In sports, the term game-changer is doubtlessly overused.
That’s not the case when it comes to nine-figure stadium overhauls, and certainly not ones in places like Arizona, where fans need every incentive possible to be sufficiently prodded to attend.
That’s why Arizona State’s pending Sun Devil Stadium reinvention is such a big deal for the program, especially now that it is adding a conjoined facilities building as part of the sweeping project.
Perception is everything and certainly the widespread local perception has hurt ASU over the years and been a significant headwind to overcoming its challenges.
It’s a classic chicken vs the egg conundrum. You need better talent and more success to sell more tickets but you need a better game day atmosphere and opinion of the program locally in order to acquire the talent that enables the success. The net effect is 35-plus years of Pac-10/12 play with two Rose Bowl appearances and 10-win seasons on average about once per decade.
Listen to the misguided rhetoric from ASU’s flagship radio partner. Its hosts, in explanation of why they give so little coverage of the Sun Devils compared with the Arizona Cardinals, have often cited the empty seats at Sun Devil Stadium as justification. They did so again this week, ahead of tonight’s game against UCLA, which is likely to draw a crowd of 62,000-65,000.
Sun Devil Stadium’s capacity has been decreased from 71,706 last season to 67,704 in 2014, the first phase of a four-year renovation project that will ultimately further reduce capacity to what was reported Wednesday to be approximately 58,000. University of Phoenix Stadium seats 63,400.
A sellout in recent years for Cardinals’ home games would have still left ASU with more than 8,000 empty seats. That’s what’s lost on the talking heads in their illogical conclusions. Over the last three seasons, the Cardinals have averaged just about 61,000 fans for their home games. Meanwhile, ASU has averaged about 59,500 in the same three seasons.
It’s hardly a significant difference. If the numbers were reversed, the talking heads probably would say the same thing regarding ASU. It’s misguided because if you put the Cardinals in Sun Devil Stadium and ASU in University of Phoenix Stadium, the perception would be the Sun Devils are a better draw even though the numbers wouldn’t bear it out. The empty seats are getting far more attention than the bodies, which is a blight to view on television and drain on game atmosphere, the net result being the false perception.
The big problem though isn’t that some radio show hosts feel this way, incorrectly.
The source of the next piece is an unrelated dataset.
5.07, "bare_electron_affinity_eV": 3.51}, "film": {"formula": "MoO3", "space_group": "Pnma", "lattice_lengths_A": [13.616, 3.687, 3.901], "face": "(100)", "cells_in_the_ending": 1, "outer_planes_before_relaxing": "O, MoO at 1.8 Å, O at 2.2 Å", "on_the_relaxed_bare_face": "each element's outermost atom lies at a depth of 0.0 Å for O and 1.7 Å for Mo", "note": "The lattice lengths are the unstrained crystal's, and the bare levels the strained film's.", "hse06_gap_eV": 3.2, "r2scan_rvv10_gap_without_spin_orbit_coupling_eV": 2.25, "spin_orbit_coupling_included": true, "bare_ionisation_energy_eV": 9.52, "bare_electron_affinity_eV": 6.32}, "fit": "6 cells of MoO₃(100) on 3 of AlSb(110), with [001] along [1-1-2], in 80.6 Å² and 210 atoms; the film is strained by −3.2% and −3.5% in the plane and +4.3% along its normal", "values": {"valence_offset_eV": -2.09, "conduction_offset_eV": -0.44, "work_of_separation_J_per_m2": 1.02, "shortest_distance_across_A": 1.72, "interface_dipole_eV": 2.37, "alignment": "staggered (type II), with the lower conduction edge in MoO₃ and the higher valence edge in AlSb"}, "standard_errors": {}, "definitions": {"valence_offset_eV": "The film's valence edge less the substrate's.", "conduction_offset_eV": "The film's conduction edge less the substrate's.", "work_of_separation_J_per_m2": "The energy to part the interface into two relaxed slabs, with the film still strained.", "shortest_distance_across_A": "The shortest distance between an atom of the substrate and one of the film.", "interface_dipole_eV": "How far joining raises the film's levels against the substrate's, from where a common vacuum level puts them."}, "search": ["the learned potential PET-MAD, with D3's dispersion, relaxed 32 placings, and has a work of separation of 0.96 J/m² for this one", "AlSb ends, before relaxing and in one cell of its face, in AlSb, AlSb at 2.2 Å", "MoO₃ ends, before relaxing and in one cell of its face, in O, MoO at 1.8 Å, O at 2.2 Å"], "other_endings": [], "bonding": "shortest distance across 1.72 Å (O–Al, the film's atom first); contacts within 1.17 times their covalent radii and 0.7 Å of both atoms' shortest: O–Al 3.7 per nm² at 1.72–1.77 Å, O–Sb 2.5 per nm² at 2.01–2.05 Å", "structure": {"cell_A": [[4.359, 6.165, 0.0], [-8.719, 6.165, 0.0], [0.0, 0.0, 57.6]], "symbols": "Al Sb Al Sb Al Sb Al Sb Al Sb Al Sb Al Sb Al Sb Al Sb Al Sb Al Sb Al Sb Al Sb Al Sb Al Sb Al Sb Al Sb Al Sb Al Sb Al Sb Al Sb Al Sb Al Sb Al Sb Al Sb Al Sb Al Sb Al Sb Al Sb Al Sb Al Sb Al Sb Al Sb O Mo O O O O Mo O O Mo O O O O Mo O O Mo O O O O Mo O O Mo O O O O Mo O O Mo O O O O Mo O O Mo O O O O Mo O O Mo O O O O Mo O O Mo O O O O Mo O O Mo O O O O Mo O O Mo O O O O Mo O O Mo O O O O Mo O O Mo O O O O Mo O O Mo O O O O Mo O O Mo O O O O Mo O O Mo O O O O Mo O O Mo O O O O Mo O O Mo O O O O Mo O O Mo O O O O Mo O", "substrate_atoms": 66, "positions_from_the_learned_potential_A": [[-4.37, 6.65, 7.33], [-2.18, 7.9, 6.52], [-2.18, 9.22, 8.84], [-4.36, 10.77, 8.98], [-4.36, 6.19, 11.14], [-2.18, 7.74, 11.1], [-2.18, 9.25, 13.3], [-4.36, 10.79, 13.3], [-4.36, 6.17, 15.48], [-2.18, 7.71, 15.48], [-2.18, 9.25, 17.66], [-4.36, 10.79, 17.66], [-4.36, 6.17, 19.84], [-2.18, 7.71, 19.84], [-2.18, 9.25, 22.02], [-4.36, 10.79, 22.02], [-4.36, 6.17, 24.2], [-2.16, 7.7, 24.21], [-2.16, 9.28, 26.35], [-4.44, 10.63, 26.32], [-4.35, 6.18, 28.55], [-2.12, 7.7, 28.49], [-0.01, 0.49, 7.33], [-6.54, 7.9, 6.52], [-6.54, 9.22, 8.84], [0.0, 4.61, 8.98], [-0.0, 0.02, 11.14], [-6.54, 7.74, 11.1], [-6.54, 9.25, 13.3], [0.0, 4.62, 13.3], [0.0, 0.0, 15.48], [-6.54, 7.71, 15.48], [-6.54, 9.25, 17.66], [0.0, 4.62, 17.66], [-8.72, 6.17, 19.84], [-6.54, 7.71, 19.84], [2.18, 3.08, 22.02], [0.0, 4.62, 22.02], [4.32, 6.11, 24.2], [-6.59, 7.65, 24.18], [2.05, 3.04, 26.33], [0.01, 4.73, 26.49], [3.91, 5.92, 28.48], [-6.77, 7.26, 28.21], [-0.01, 6.65, 7.33], [-2.18, 1.73, 6.52], [-2.18, 3.06, 8.84], [-4.36, 4.61, 8.98], [-0.0, 6.19, 11.14], [-2.18, 1.57, 11.1], [-2.18, 3.08, 13.3], [-4.36, 4.62, 13.3], [0.0, 6.17, 15.48], [-2.18, 1.54, 15.48], [-2.18, 3.08, 17.66], [-4.36, 4.62, 17.66], [0.0, 6.17, 19.84], [-2.18, 1.54, 19.84], [-2.18, 3.08, 22.02], [-4.36, 4.62, 22.02], [0.03, 6.16, 24.22], [-2.17, 1.54, 24.14], [-2.09, 3.1, 26.28], [-4.3, 4.62, 26.39], [0.29, 6.47, 28.58], [-2.0, 1.83, 28.5], [2.34, 5.89, 51.08], [2.39, 5.97, 49.42], [-0.96, 1.22, 49.12], [-5.02, 10.9, 48.81], [0.11, 2.73, 46.82], [-8.3, 6.24, 46.5], [-7.3, 7.66, 46.2], [-7.25, 7.74, 44.53], [-1.08, 1.06, 43.84], [-1.14, 0.98, 42.17], [0.02, 2.65, 41.88], [-8.27, 6.33, 41.56], [-1.03, 1.14, 39.69], [-4.95, 10.97, 39.36], [-8.16, 6.49, 39.07], [-8.23, 6.41, 37.41], [2.31, 5.9, 36.77], [2.37, 5.96, 35.11], [-0.96, 1.22, 34.83], [-5.0, 10.96, 34.47], [0.02, 2.62, 32.48], [-8.15, 6.37, 31.66], [-7.12, 8.02, 31.79], [-6.94, 8.2, 30.01], [0.16, 2.81, 51.08], [0.21, 2.88, 49.42], [1.22, 4.3, 49.12], [-7.2, 7.82, 48.81], [2.29, 5.81, 46.82], [-6.12, 9.33, 46.5], [-5.13, 10.74, 46.2], [-5.07, 10.82, 44.53], [1.1, 4.14, 43.84], [1.04, 4.06, 42.17], [2.2, 5.74, 41.88], [-6.09, 9.41, 41.56], [1.15, 4.22, 39.69], [-7.13, 7.89, 39.36], [-5.98, 9.58, 39.07], [-6.05, 9.5, 37.41], [0.13, 2.82, 36.77], [0.18, 2.88, 35.11], [1.17, 4.35, 34.79], [-7.2, 7.87, 34.47], [2.4, 5.97, 32.46], [-6.17, 9.6, 31.97], [-4.96, 11.08, 31.72], [-5.05, 11.04, 29.9], [-3.47, 10.0, 51.08], [-3.42, 10.08, 49.42], [-6.77, 5.33, 49.12], [-2.11, 8.84, 48.81], [-5.71, 6.84, 46.82], [-5.4, 4.19, 46.5], [-4.4, 5.61, 46.2], [-4.35, 5.68, 44.53], [-6.89, 5.17, 43.84], [-6.96, 5.09, 42.17], [-5.79, 6.76, 41.88], [-5.36, 4.27, 41.56], [-6.84, 5.25, 39.69], [-2.04, 8.92, 39.36], [-5.25, 4.44, 39.07], [-5.32, 4.36, 37.41], [-3.51, 10.01, 36.77], [-3.46, 10.07, 35.1], [-6.76, 5.32, 34.78], [-2.15, 8.85, 34.32], [-5.73, 6.98, 32.44], [-5.46, 4.29, 32.17], [-4.36, 5.75, 32.0], [-4.41, 5.59, 30.18], [-5.65, 6.92, 51.08], [-5.6, 6.99, 49.42], [-4.59, 8.41, 49.12], [-4.29, 5.76, 48.81], [-3.53, 9.92, 46.82], [-3.22, 7.27, 46.5], [-2.22, 8.69, 46.2], [-2.17, 8.76, 44.53], [-4.71, 8.25, 43.84], [-4.78, 8.17, 42.17], [-3.61, 9.85, 41.88], [-3.18, 7.35, 41.56], [-4.66, 8.33, 39.69], [-4.22, 5.84, 39.36], [-3.07, 7.52, 39.07], [-3.14, 7.44, 37.41], [-5.69, 6.93, 36.77], [-5.65, 7.0, 35.11], [-4.63, 8.44, 34.81], [-4.27, 5.86, 34.32], [-3.65, 9.95, 32.4], [-3.2, 7.31, 31.91], [-2.17, 8.86, 31.96], [-2.05, 8.96, 30.13], [-0.57, 7.95, 51.08], [-0.51, 8.02, 49.42], [-3.87, 3.27, 49.12], [0.8, 6.79, 48.81], [-2.8, 4.78, 46.82], [-2.49, 2.13, 46.5], [-1.49, 3.55, 46.2], [-1.44, 3.63, 44.53], [-3.98, 3.11, 43.84], [-4.05, 3.03, 42.17], [-2.89, 4.71, 41.88], [-2.45, 2.22, 41.56], [-3.94, 3.2, 39.69], [0.86, 6.86, 39.36], [-2.35, 2.38, 39.07], [-2.42, 2.3, 37.41], [-0.6, 7.96, 36.77], [-0.57, 8.03, 35.11], [-3.98, 3.34, 34.81], [0.83, 6.91, 34.36], [-2.85, 4.74, 32.47], [-2.56, 2.14, 31.68], [-1.53, 3.56, 31.88], [-1.25, 3.98, 30.26], [-2.75, 4.86, 51.08], [-2.69, 4.94, 49.42], [-1.69, 6.36, 49.12], [-1.38, 3.7, 48.81], [-0.62, 7.86, 46.82], [-0.31, 5.22, 46.5], [0.69, 6.63, 46.2], [0.74, 6.71, 44.53], [-1.8, 6.19, 43.84], [-1.87, 6.12, 42.17], [-0.71, 7.79, 41.88], [-0.27, 5.3, 41.56], [-1.76, 6.28, 39.69], [-1.32, 3.78, 39.36], [-0.17, 5.47, 39.07], [-0.24, 5.39, 37.41], [-2.78, 4.87, 36.77], [-2.73, 4.94, 35.11], [-1.68, 6.36, 34.8], [-1.46, 3.68, 34.51], [-0.63, 7.85, 32.39], [-0.28, 5.15, 32.54], [0.64, 6.56, 32.08], [0.47, 6.21, 30.32]], "relaxed_positions_A": [[-4.37, 6.65, 7.33], [-2.18, 7.9, 6.52], [-2.18, 9.22, 8.84], [-4.36, 10.77, 8.98], [-4.36, 6.19, 11.14], [-2.18, 7.74, 11.1], [-2.18, 9.25, 13.3], [-4.36, 10.79, 13.3], [-4.36, 6.17, 15.48], [-2.18, 7.71, 15.48], [-2.18, 9.25, 17.66], [-4.36, 10.79, 17.66], [-4.36, 6.17, 19.84], [-2.18, 7.71, 19.84], [-2.18, 9.25, 22.02], [-4.36, 10.79, 22.02], [-4.35, 6.18, 24.2], [-2.14, 7.7, 24.2], [-2.15, 9.33, 26.32], [-4.44, 10.66, 26.34], [-4.33, 6.2, 28.53], [-2.1, 7.72, 28.44], [-0.01, 0.49, 7.33], [-6.54, 7.9, 6.52], [-6.54, 9.22, 8.84], [0.0, 4.61, 8.98], [-0.0, 0.02, 11.14], [-6.54, 7.74, 11.1], [-6.54, 9.25, 13.3], [0.0, 4.62, 13.3], [0.0, 0.0, 15.48], [-6.54, 7.71, 15.48], [-6.54, 9.25, 17.66], [0.0, 4.62, 17.66], [-8.72, 6.17, 19.84], [-6.54, 7.71, 19.84], [2.18, 3.08, 22.02], [0.0, 4.62, 22.02], [4.32, 6.12, 24.21], [-6.58, 7.66, 24.19], [2.06, 3.02, 26.36], [0.02, 4.73, 26.48], [3.92, 5.91, 28.55], [-6.78, 7.26, 28.3], [-0.01, 6.65, 7.33], [-2.18, 1.73, 6.52], [-2.18, 3.06, 8.84], [-4.36, 4.61, 8.98], [-0.0, 6.19, 11.14], [-2.18, 1.57, 11.1], [-2.18, 3.08, 13.3], [-4.36, 4.62, 13.3], [0.0, 6.17, 15.48], [-2.18, 1.54, 15.48], [-2.18, 3.08, 17.66], [-4.36, 4.62, 17.66], [0.0, 6.17, 19.84], [-2.18, 1.54, 19.84], [-2.18, 3.08, 22.02], [-4.36, 4.62, 22.02], [0.05, 6.16, 24.22], [-2.15, 1.55, 24.15], [-2.06, 3.07, 26.3], [-4.27, 4.63, 26.37], [0.31, 6.51, 28.54], [-1.95, 1.87, 28.58], [2.25, 5.79, 50.91], [2.3, 5.87, 49.25], [-1.05, 1.12, 48.95], [-5.11, 10.8, 48.63], [0.01, 2.63, 46.64], [-8.39, 6.15, 46.32], [-7.4, 7.56, 46.02], [-7.34, 7.64, 44.36], [-1.17, 0.96, 43.66], [-1.24, 0.88, 41.99], [-0.07, 2.56, 41.71], [-8.36, 6.23, 41.38], [-1.12, 1.04, 39.51], [-5.04, 10.88, 39.18], [-8.25, 6.4, 38.9], [-8.32, 6.31, 37.23], [2.21, 5.8, 36.59], [2.21, 5.76, 34.93], [-0.98, 1.16, 34.7], [-4.98, 11.0, 34.19], [-0.03, 2.66, 32.41], [-8.16, 6.36, 31.73], [-7.18, 7.96, 31.88], [-6.98, 8.16, 30.09], [0.07, 2.71, 50.91], [0.12, 2.78, 49.25], [1.13, 4.2, 48.95], [-7.29, 7.72, 48.63], [2.19, 5.71, 46.64], [-6.21, 9.23, 46.32], [-5.22, 10.64, 46.02], [-5.16, 10.72, 44.36], [1.01, 4.04, 43.66], [0.94, 3.96, 41.99], [2.11, 5.64, 41.71], [-6.18, 9.31, 41.38], [1.06, 4.12, 39.51], [-7.22, 7.79, 39.18], [-6.07, 9.48, 38.9], [-6.14, 9.4, 37.23], [0.03, 2.72, 36.59], [0.01, 2.67, 34.93], [1.16, 4.28, 34.64], [-7.2, 7.89, 34.16], [2.38, 5.99, 32.47], [-6.19, 9.6, 31.99], [-5.01, 11.03, 31.8], [-5.07, 11.04, 29.97], [-3.57, 9.9, 50.91], [-3.51, 9.98, 49.25], [-6.87, 5.23, 48.95], [-2.2, 8.74, 48.63], [-5.8, 6.74, 46.64], [-5.49, 4.09, 46.32], [-4.49, 5.51, 46.02], [-4.44, 5.58, 44.36], [-6.98, 5.07, 43.66], [-7.05, 4.99, 41.99], [-5.89, 6.67, 41.71], [-5.45, 4.17, 41.38], [-6.94, 5.15, 39.51], [-2.13, 8.82, 39.18], [-5.34, 4.34, 38.9], [-5.42, 4.26, 37.23], [-3.6, 9.91, 36.59], [-3.65, 9.86, 34.93], [-6.82, 5.28, 34.64], [-2.19, 8.88, 34.18], [-5.68, 6.96, 32.41], [-5.43, 4.3, 32.06], [-4.3, 5.82, 31.92], [-4.35, 5.55, 30.12], [-5.75, 6.82, 50.91], [-5.69, 6.89, 49.25], [-4.69, 8.31, 48.95], [-4.38, 5.66, 48.63], [-3.62, 9.82, 46.64], [-3.31, 7.17, 46.32], [-2.31, 8.59, 46.02], [-2.26, 8.67, 44.36], [-4.8, 8.15,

It’s that what they say advances the broader perception, and that many others come to the same conclusion when attending ASU games or watching them on television. Thousands of empty seats conveys a lack of interest. But nobody would say Oregon fans have a lack of interest because Autzen Stadium always sells out and it has a raucous atmosphere and that venue seats 54,000 fans, which is over 5,000 fewer than ASU has averaged the last few years.
It’s clear then, aside from all of the cosmetic and functional improvements of the stadium — and those are greatly significant as well — just lowering the stadium’s capacity creates a better perception that can be broadly capitalized on, and monetized, in the marketplace.
Then, when you add all the improved amenities and make the game day environment better — and let’s face it, the talk show jockeys aren’t hypothesizing on how many more fans ASU would draw at the much more fan friendly UoP or how many fewer Cardinals fans would go to games at archaic SDS, a reality that could make a huge difference in turnout — you’re likely to see fan experience and satisfaction improve measurably.
Throw in the impact this perception and real infrastructural improvement has on recruiting, and you’re looking at an entirely different perspective of ASU in the local community. It’s a ticket to be had, not one to debate about or release at a discount on the secondary market. When that happens, the terrestrial radio talk show perception changes to catch up with reality. If only its regressive business model could achieve the same. That’s a much tougher fix.